**TASK OBJECTIVE**
Print the lines that run from the line with "olivine Mg2GeO4, temperature: 300" to the line with "Sb2S3 (#14), temperature: 300", keeping both end lines, exactly as they appear in the entries below, and nothing else.

Stored data
DFT results

MgGeO3 ilmenite, temperature: 300 by Boltzmann equation in the hybrid HSE06 -> average lattice thermal conductivity at room temperature from the Boltzmann transport equation (HSE06) 16.34 W/(m·K), lattice thermal conductivity along the least conductive direction at room temperature (BTE, HSE06) 13.98 W/(m·K), highest-to-lowest directional ratio of lattice thermal conductivity κl at room temperature obtained by solving the BTE with HSE06 1.25, avg. phonon linewidth/frequency (300 K, BTE, HSE06) 1.21 %, off-diagonal fraction κOD/κL at room temperature from phonon Boltzmann transport at the HSE06 level 2.30 %
Sb2Te2S (R-3m), temperature: 300 by Boltzmann equation in the hybrid HSE06+D3 -> average lattice thermal conductivity at room temperature from the Boltzmann transport equation (HSE06) 2.06 W/(m·K), lattice thermal conductivity along the least conductive direction at room temperature (BTE, HSE06) 1.11 W/(m·K), highest-to-lowest directional ratio of lattice thermal conductivity κl at room temperature obtained by solving the BTE with HSE06 2.28, avg. phonon linewidth/frequency (300 K, BTE, HSE06) 3.30 %, off-diagonal fraction κOD/κL at room temperature from phonon Boltzmann transport at the HSE06 level 10.00 %
inverse spinel Mg2SnO4 (#74), temperature: 300 by Boltzmann equation in the hybrid HSE06 -> average lattice thermal conductivity at room temperature from the Boltzmann transport equation (HSE06) 22.80 W/(m·K), lattice thermal conductivity along the least conductive direction at room temperature (BTE, HSE06) 19.72 W/(m·K), highest-to-lowest directional ratio of lattice thermal conductivity κl at room temperature obtained by solving the BTE with HSE06 1.43, avg. phonon linewidth/frequency (300 K, BTE, HSE06) 0.91 %, off-diagonal fraction κOD/κL at room temperature from phonon Boltzmann transport at the HSE06 level 1.67 %
olivine Mg2GeO4, temperature: 300 by Boltzmann equation in the hybrid HSE06 -> average lattice thermal conductivity at room temperature from the Boltzmann transport equation (HSE06) 6.99 W/(m·K), lattice thermal conductivity along the least conductive direction at room temperature (BTE, HSE06) 4.48 W/(m·K), highest-to-lowest directional ratio of lattice thermal conductivity κl at room temperature obtained by solving the BTE with HSE06 1.91, avg. phonon linewidth/frequency (300 K, BTE, HSE06) 1.78 %, off-diagonal fraction κOD/κL at room temperature from phonon Boltzmann transport at the HSE06 level 6.40 %
Mg2HgZnS4 (#121), temperature: 300 by Boltzmann equation in the hybrid HSE06 -> average lattice thermal conductivity at room temperature from the Boltzmann transport equation (HSE06) 4.93 W/(m·K), lattice thermal conductivity along the least conductive direction at room temperature (BTE, HSE06) 3.70 W/(m·K), highest-to-lowest directional ratio of lattice thermal conductivity κl at room temperature obtained by solving the BTE with HSE06 1.50, avg. phonon linewidth/frequency (300 K, BTE, HSE06) 1.80 %, off-diagonal fraction κOD/κL at room temperature from phonon Boltzmann transport at the HSE06 level 3.00 %
Sb2S3 (#14), temperature: 300 by Boltzmann equation in the hybrid HSE06+D3 (remark: relaxed again to a volume 8% smaller than its try's) -> average lattice thermal conductivity at room temperature from the Boltzmann transport equation (HSE06) 2.25 W/(m·K), lattice thermal conductivity along the least conductive direction at room temperature (BTE, HSE06) 1.05 W/(m·K), highest-to-lowest directional ratio of lattice thermal conductivity κl at room temperature obtained by solving the BTE with HSE06 3.09, avg. phonon linewidth/frequency (300 K, BTE, HSE06) 1.85 %, off-diagonal fraction κOD/κL at room temperature from phonon Boltzmann transport at the HSE06 level 6.20 %; vs expt.: Sb2S3 (Pnma): thermal conductivity = 1.3 W/(m K) (300 K)
CdAl4Sb4S (#160), temperature: 300 by Boltzmann equation in the hybrid HSE06 -> average lattice thermal conductivity at room temperature from the Boltzmann transport equation (HSE06) 12.29 W/(m·K), lattice thermal conductivity along the least conductive direction at room temperature (BTE, HSE06) 7.97 W/(m·K), highest-to-lowest directional ratio of lattice thermal conductivity κl at room temperature obtained by solving the BTE with HSE06 1.81, avg. phonon linewidth/frequency (300 K, BTE, HSE06) 0.70 %, off-diagonal fraction κOD/κL at room temperature from phonon Boltzmann transport at the HSE06 level 0.58 %
Tl2Hg5Te8 (I-4m2), temperature: 300 by Boltzmann equation in the hybrid HSE06 (remark: k-mesh untested) -> average lattice thermal conductivity at room temperature from the Boltzmann transport equation (HSE06) 0.692 W/(m·K), lattice thermal conductivity along the least conductive direction at room temperature (BTE, HSE06) 0.67 W/(m·K), highest-to-lowest directional ratio of lattice thermal conductivity κl at room temperature obtained by solving the BTE with HSE06 1.04
InNbO4 (P2/c), temperature: 300 by Boltzmann equation in the hybrid HSE06 -> average lattice thermal conductivity at room temperature from the Boltzmann transport equation (HSE06) 9.18 W/(m·K), lattice thermal conductivity along the least conductive direction at room temperature (BTE, HSE06) 6.38 W/(m·K), highest-to-lowest directional ratio of lattice thermal conductivity κl at room temperature obtained by solving the BTE with HSE06 1.84, avg. phonon linewidth/frequency (300 K, BTE, HSE06) 1.80 %, off-diagonal fraction κOD/κL at room temperature from phonon Boltzmann transport at the HSE06 level 4.33 %
wurtzite MgSe (#186), temperature: 300 by Boltzmann equation in the hybrid HSE06 -> average lattice thermal conductivity at room temperature from the Boltzmann transport equation (HSE06) 23.53 W/(m·K), lattice thermal conductivity along the least conductive direction at room temperature (BTE, HSE06) 22.18 W/(m·K), highest-to-lowest directional ratio of lattice thermal conductivity κl at room temperature obtained by solving the BTE with HSE06 1.18, avg. phonon linewidth/frequency (300 K, BTE, HSE06) 0.80 %, off-diagonal fraction κOD/κL at room temperature from phonon Boltzmann transport at the HSE06 level 0.00 %
Ti3GeO8 (#10), temperature: 300, grain: 20 by Boltzmann equation in the hybrid HSE06 -> average lattice thermal conductivity at room temperature from the Boltzmann transport equation (HSE06) 5.63 W/(m·K), lattice thermal conductivity along the least conductive direction at room temperature (BTE, HSE06) 3.89 W/(m·K), highest-to-lowest directional ratio of lattice thermal conductivity κl at room temperature obtained by solving the BTE with HSE06 2.14, avg. phonon linewidth/frequency (300 K, BTE, HSE06) 5.90 %, off-diagonal fraction κOD/κL at room temperature from phonon Boltzmann transport at the HSE06 level 18.83 %, orientation-averaged phonon thermal conductivity at room temperature for a crystallite size of 20 nm, calculated with the HSE06 hybrid functional 3.87 W/(m·K)
AgAl3As2Te2 (#115), temperature: 300 by Boltzmann equation in the hybrid HSE06 -> average lattice thermal conductivity at room temperature from the Boltzmann transport equation (HSE06) 3.38 W/(m·K), lattice thermal conductivity along the least conductive direction at room temperature (BTE, HSE06) 1.49 W/(m·K), highest-to-lowest directional ratio of lattice thermal conductivity κl at room temperature obtained by solving the BTE with HSE06 2.91, avg. phonon linewidth/frequency (300 K, BTE, HSE06) 1.68 %, off-diagonal fraction κOD/κL at room temperature from phonon Boltzmann transport at the HSE06 level 2.65 %
Tb2TeS2 (#62), temperature: 300 by Boltzmann equation in the hybrid HSE06 -> average lattice thermal conductivity at room temperature from the Boltzmann transport equation (HSE06) 1.98 W/(m·K), smallest eigenvalue of the HSE06 κl tensor at room temperature 1.43 W/(m·K), maximum-to-minimum directional phonon thermal conductivity ratio at room temperature from HSE06 2.04, mean relative phonon linewidth at room temperature (HSE06) 2.2 %, off-diagonal fraction κOD/κL at room temperature from phonon Boltzmann transport at the HSE06 level 8.21 %
Y3PdO (#62), temperature: 300 by Boltzmann equation in the hybrid HSE06 (remark: without scattering by electrons; metallic, and in good metals electrons carry most of the heat; the lattice part leaves out scattering by electrons, so may be too high) -> average lattice thermal conductivity at room temperature from the Boltzmann transport equation (HSE06) 2.08 W/(m·K), smallest eigenvalue of the HSE06 κl tensor at room temperature 2.04 W/(m·K), highest-to-lowest directional ratio of lattice thermal conductivity κl at room temperature obtained by solving the BTE with HSE06 1.03
In5PbSb3Te (#1), temperature: 300 by Boltzmann equation in the hybrid HSE06 (remark: without scattering by electrons; metallic, and in good metals electrons carry most of the heat; the lattice part leaves out scattering by electrons, so may be too high) -> average lattice thermal conductivity at room temperature from the Boltzmann transport equation (HSE06) 3.67 W/(m·K), lattice thermal conductivity along the least conductive direction at room temperature (BTE, HSE06) 3.61 W/(m·K), highest-to-lowest directional ratio of lattice thermal conductivity κl at room temperature obtained by solving the BTE with HSE06 1.05
Ba3Hf2O7 (#139), temperature: 300 by Boltzmann equation in the hybrid HSE06 -> average lattice thermal conductivity at room temperature from the Boltzmann transport equation (HSE06) 3.52 W/(m·K), lattice thermal conductivity along the least conductive direction at room temperature (BTE, HSE06) 2.22 W/(m·K), highest-to-lowest directional ratio of lattice thermal conductivity κl at room temperature obtained by solving the BTE with HSE06 1.87, avg. phonon linewidth/frequency (300 K, BTE, HSE06) 3.28 %, off-diagonal fraction κOD/κL at room temperature from phonon Boltzmann transport at the HSE06 level 11.30 %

**WRITTEN ANSWER**
olivine Mg2GeO4, temperature: 300 by Boltzmann equation in the hybrid HSE06 -> average lattice thermal conductivity at room temperature from the Boltzmann transport equation (HSE06) 6.99 W/(m·K), lattice thermal conductivity along the least conductive direction at room temperature (BTE, HSE06) 4.48 W/(m·K), highest-to-lowest directional ratio of lattice thermal conductivity κl at room temperature obtained by solving the BTE with HSE06 1.91, avg. phonon linewidth/frequency (300 K, BTE, HSE06) 1.78 %, off-diagonal fraction κOD/κL at room temperature from phonon Boltzmann transport at the HSE06 level 6.40 %
Mg2HgZnS4 (#121), temperature: 300 by Boltzmann equation in the hybrid HSE06 -> average lattice thermal conductivity at room temperature from the Boltzmann transport equation (HSE06) 4.93 W/(m·K), lattice thermal conductivity along the least conductive direction at room temperature (BTE, HSE06) 3.70 W/(m·K), highest-to-lowest directional ratio of lattice thermal conductivity κl at room temperature obtained by solving the BTE with HSE06 1.50, avg. phonon linewidth/frequency (300 K, BTE, HSE06) 1.80 %, off-diagonal fraction κOD/κL at room temperature from phonon Boltzmann transport at the HSE06 level 3.00 %
Sb2S3 (#14), temperature: 300 by Boltzmann equation in the hybrid HSE06+D3 (remark: relaxed again to a volume 8% smaller than its try's) -> average lattice thermal conductivity at room temperature from the Boltzmann transport equation (HSE06) 2.25 W/(m·K), lattice thermal conductivity along the least conductive direction at room temperature (BTE, HSE06) 1.05 W/(m·K), highest-to-lowest directional ratio of lattice thermal conductivity κl at room temperature obtained by solving the BTE with HSE06 3.09, avg. phonon linewidth/frequency (300 K, BTE, HSE06) 1.85 %, off-diagonal fraction κOD/κL at room temperature from phonon Boltzmann transport at the HSE06 level 6.20 %; vs expt.: Sb2S3 (Pnma): thermal conductivity = 1.3 W/(m K) (300 K)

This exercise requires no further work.